Exercise details:
From the entries that follow, copy exactly the lines beginning at the line holding "Ru2CoSn (Fm-3m), (110) surface, 6.5 Å film" and continuing through the line holding "experiment: bulk Te".

Given entries:
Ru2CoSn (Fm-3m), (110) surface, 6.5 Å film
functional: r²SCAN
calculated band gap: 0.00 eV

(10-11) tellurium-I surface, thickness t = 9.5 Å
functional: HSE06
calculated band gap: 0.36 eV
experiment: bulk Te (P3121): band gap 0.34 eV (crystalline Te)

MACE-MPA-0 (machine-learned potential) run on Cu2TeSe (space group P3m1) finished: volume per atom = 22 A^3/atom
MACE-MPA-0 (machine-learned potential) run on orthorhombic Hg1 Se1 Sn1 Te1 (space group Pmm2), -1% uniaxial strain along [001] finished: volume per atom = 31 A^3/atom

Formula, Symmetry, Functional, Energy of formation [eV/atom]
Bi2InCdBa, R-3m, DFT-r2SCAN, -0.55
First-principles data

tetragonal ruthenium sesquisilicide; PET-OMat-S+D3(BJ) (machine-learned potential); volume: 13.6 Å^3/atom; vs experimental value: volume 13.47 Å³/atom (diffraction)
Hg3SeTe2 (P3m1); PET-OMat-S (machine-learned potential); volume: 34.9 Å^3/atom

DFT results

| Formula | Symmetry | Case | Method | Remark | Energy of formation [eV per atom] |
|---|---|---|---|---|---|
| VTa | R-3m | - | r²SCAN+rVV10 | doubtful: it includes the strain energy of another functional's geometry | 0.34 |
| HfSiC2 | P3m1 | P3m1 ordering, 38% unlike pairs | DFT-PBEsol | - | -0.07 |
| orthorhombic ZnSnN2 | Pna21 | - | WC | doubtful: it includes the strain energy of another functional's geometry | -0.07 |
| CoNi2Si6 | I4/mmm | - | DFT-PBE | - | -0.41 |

---

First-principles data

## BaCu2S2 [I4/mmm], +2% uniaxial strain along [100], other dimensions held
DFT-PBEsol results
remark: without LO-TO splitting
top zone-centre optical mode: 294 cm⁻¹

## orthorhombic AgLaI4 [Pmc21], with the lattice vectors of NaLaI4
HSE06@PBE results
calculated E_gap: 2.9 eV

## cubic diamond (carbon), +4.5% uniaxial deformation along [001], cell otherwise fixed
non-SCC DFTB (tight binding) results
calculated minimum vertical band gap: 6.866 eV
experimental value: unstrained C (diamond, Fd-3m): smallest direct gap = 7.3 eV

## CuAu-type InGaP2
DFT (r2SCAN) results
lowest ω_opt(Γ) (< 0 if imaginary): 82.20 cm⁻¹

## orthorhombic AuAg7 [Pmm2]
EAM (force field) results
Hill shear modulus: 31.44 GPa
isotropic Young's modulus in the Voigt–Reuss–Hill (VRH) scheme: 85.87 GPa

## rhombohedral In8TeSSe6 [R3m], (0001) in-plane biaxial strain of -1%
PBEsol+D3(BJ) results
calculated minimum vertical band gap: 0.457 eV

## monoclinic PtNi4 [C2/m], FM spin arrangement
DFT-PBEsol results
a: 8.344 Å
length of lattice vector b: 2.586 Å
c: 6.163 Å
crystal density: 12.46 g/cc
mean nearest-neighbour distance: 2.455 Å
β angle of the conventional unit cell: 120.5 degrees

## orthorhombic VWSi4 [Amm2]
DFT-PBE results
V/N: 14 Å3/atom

Answer to this problem:
Ru2CoSn (Fm-3m), (110) surface, 6.5 Å film
functional: r²SCAN
calculated band gap: 0.00 eV

(10-11) tellurium-I surface, thickness t = 9.5 Å
functional: HSE06
calculated band gap: 0.36 eV
experiment: bulk Te (P3121): band gap 0.34 eV (crystalline Te)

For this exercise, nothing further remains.